Junior Achievement of Southern Colorado has received $500,000 from the GE Johnson Construction Community Foundation to build a finance park to develop local students’ workforce and financial readiness skills.
The park will be located in Old Colorado City and named after Gilbert E. Johnson, founder of the Colorado Springs-based firm.
“The partnership with Junior Achievement is a natural fit for the foundation, as we are committed to good corporate citizenship and enhancing the community in which we live and work,” said Jim Johnson, president and CEO of GE Johnson Construction Company in a press release.
Carrie McKee, president and CEO of Junior Achievement, said the nonprofit is delighted by the foundation’s generosity.
“We are thrilled about the commitment they’ve made to our community and kids at Junior Achievement,” McKee said. “G.E. Johnson has been involved with our foundation for more than a decade and are familiar with our programs and their impact.”
The Gil Johnson JA Finance Park will be one program, and combined with JA BizTown, housed at the Center for Free Enterprise. The park will host eighth grade JA students from El Paso, Teller, and Pueblo counties, who will be assigned a job and salary during a daylong field trip.
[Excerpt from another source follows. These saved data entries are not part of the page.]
r2SCAN meta-GGA predicts that BaPr₂S₅Zn in I4/mcm, tetragonal has a crystallographic density Dx of 4.97 g/cm^3 and an energy above the lowest-energy combination of other phases of 5 meV per atom.
r2SCAN meta-GGA predicts that Ca6Cu2Sn7 in C2/m has a crystallographic density Dx of 4.98 g/cm^3, an energy above the lowest-energy combination of other phases of -5 meV per atom, a cohesive energy Ec of 3.48 eV atom⁻¹ and a N(EF) of 0.27 per eV per atom.
r2SCAN+U gives La₁₁O₃₆V₁₂ in P1, triclinic a crystallographic density Dx of 6.31 g/cm^3 and an energy above the lowest-energy combination of other phases of 12 meV per atom.
r2SCAN+rVV10 predicts that ordered Mg₀.₂₅Hg₀.₇₅Te in I-42m, tetragonal has a crystallographic density Dx of 6.86 g/cm^3, an energy above the lowest-energy combination of other phases of 13 meV per atom and a cohesive energy Ec of 2.12 eV atom⁻¹.
r2SCAN meta-GGA predicts that Sm2W3Si4 in P21/c has a crystallographic density Dx of 10.38 g/cm^3, an energy above the lowest-energy combination of other phases of 11 meV per atom and a N(EF) of 0.31 per eV per atom.
r2SCAN+rVV10 gives CoIn₃₁Se₁₆Sn₁₆ in P2, monoclinic a crystallographic density Dx of 5.48 g/cm^3, an energy above the lowest-energy combination of other phases of 78 meV per atom, a cohesive energy Ec of 3.16 eV atom⁻¹ and a N(EF) of 0.00 per eV per atom.
r2SCAN meta-GGA predicts that C₄HfZr₄ in I4/m, tetragonal has a crystallographic density Dx of 7.54 g/cm^3, an energy above the lowest-energy combination of other phases of 37 meV per atom, a cohesive energy Ec of 7.56 eV atom⁻¹ and a N(EF) of 0.24 per eV per atom.
r2SCAN+rVV10 predicts that C₆H₄B₂N₂SeCl₆ in C2/c, monoclinic has a crystallographic density Dx of 2.10 g/cm^3, an energy above the lowest-energy combination of other phases of 192 meV per atom and a cohesive energy Ec of 4.65 eV atom⁻¹.
r2SCAN meta-GGA gives Au₆CdIn in Amm2, orthorhombic a crystallographic density Dx of 16.10 g/cm^3, an energy above the lowest-energy combination of other phases of 1 meV per atom, a cohesive energy Ec of 3.15 eV atom⁻¹ and a N(EF) of 0.30 per eV per atom.
r2SCAN meta-GGA predicts that NTaV in P4/nmm, tetragonal has a crystallographic density Dx of 11.81 g/cm^3, an energy above the lowest-energy combination of other phases of 63 meV per atom, a cohesive energy Ec of 6.78 eV atom⁻¹ and a N(EF) of 0.41 per eV per atom.
r2SCAN+rVV10 gives HfIn₃Rh₄ in I4/mmm, tetragonal a crystallographic density Dx of 11.85 g/cm^3, an energy above the lowest-energy combination of other phases of -2 meV per atom, a cohesive energy Ec of 5.46 eV atom⁻¹ and a N(EF) of 0.37 per eV per atom.
r2SCAN meta-GGA gives BaVO3 in Pm-3m a crystallographic density Dx of 6.44 g/cm^3, an energy above the lowest-energy combination of other phases of 79 meV per atom, a cohesive energy Ec of 6.00 eV atom⁻¹ and a N(EF) of 0.30 per eV per atom.
r2SCAN+U gives Ba₈Cr₇F₄₀Sb in P1, triclinic a crystallographic density Dx of 4.86 g/cm^3 and an energy above the lowest-energy combination of other phases of 16 meV per atom.
r2SCAN+rVV10 gives Ba₂PdZn in R3m, rhombohedral a crystallographic density Dx of 5.00 g/cm^3 and a cohesive energy Ec of 3.07 eV atom⁻¹.
r2SCAN meta-GGA predicts that Au₄Cu₅ in I4/mmm, tetragonal has a crystallographic density Dx of 14.30 g/cm^3, an energy above the lowest-energy combination of other phases of 9 meV per atom, a cohesive energy Ec of 3.73 eV atom⁻¹ and a N(EF) of 0.26 per eV per atom.
r2SCAN+rVV10 gives Au₆Rb₄S₂Se₃ in P31m, trigonal a crystallographic density Dx of 6.80 g/cm^3, an energy above the lowest-energy combination of other phases of 7 meV per atom and a cohesive energy Ec of 3.38 eV atom⁻¹.
r2SCAN meta-GGA predicts that Ag₈B₈C₃₁N₃₂Os in P1, triclinic has a crystallographic density Dx of 2.22 g/cm^3, an energy above the lowest-energy combination of other phases of 628 meV per atom and a cohesive energy Ec of 5.53 eV atom⁻¹.
r2SCAN meta-GGA predicts that Mg₃Nb₂O₈ in C2/c, monoclinic has a crystallographic density Dx of 4.48 g/cm^3, an energy above the lowest-energy combination of other phases of 29 meV per atom and a cohesive energy Ec of 6.10 eV atom⁻¹.
optB88-vdW gives Ba2Bi in I4/mmm a crystallographic density Dx of 6.03 g/cm^3, an energy above the lowest-energy combination of other phases of 9 meV per atom and a N(EF) of 0.57 per eV per atom.
r2SCAN meta-GGA gives NiS₄Tb₅ in C2/m, monoclinic a crystallographic density Dx of 7.55 g/cm^3, an energy above the lowest-energy combination of other phases of 22 meV per atom and a N(EF) of 0.48 per eV per atom.
r2SCAN+rVV10 predicts that N₅OTi₆ in C2/m, monoclinic has a crystallographic density Dx of 5.44 g/cm^3, an energy above the lowest-energy combination of other phases of 4 meV per atom, a cohesive energy Ec of 6.86 eV atom⁻¹ and a N(EF) of 0.49 per eV per atom.
r2SCAN meta-GGA predicts that GaHf₂Sb₃ in P-4m2, tetragonal has a crystallographic density Dx of 9.91 g/cm^3, an energy above the lowest-energy combination of other phases of -18 meV per atom, a cohesive energy Ec of 4.38 eV atom⁻¹ and a N(EF) of 0.34 per eV per atom.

“They’ll work on their business and budgeting skills by buying a car, paying for their license plates, insurance and other expenses such as childcare,” McKee said.
Construction on the 11,000-square-foot simulated city is to begin during the summer-fall timeframe and completed by 2017.
But before the nonprofit can break ground on the project, it needs to raise another $1 million. JA’s original goal for its capital campaign was to raise $3.9 million and is currently at $2.9 million.
McKee said she is confident the organization will raise the money, adding G.E. Johnson’s donation is the biggest JA has received this year.
“I think Jim’s and GE Johnson’s donation is a motivator and catalyst for other organizations to consider a similar investment in JA’s capital campaign,” she said.
McKee said there will be opportunities for up to 20 organizations to have storefronts in the simulated city.
“Kids will work for these companies,” she said. “The storefronts are a great opportunity to market and brand to the thousands of kids and volunteers who will come through the center each year. I think the foundation’s gift will create momentum around that.”
There are more than 60 similar centers across the country, according to McKee.
“We know several local students who drive up to Denver to participate in a finance park,” she said. “We don’t want them to have to travel for that; we want to create the opportunity in Colorado Springs.”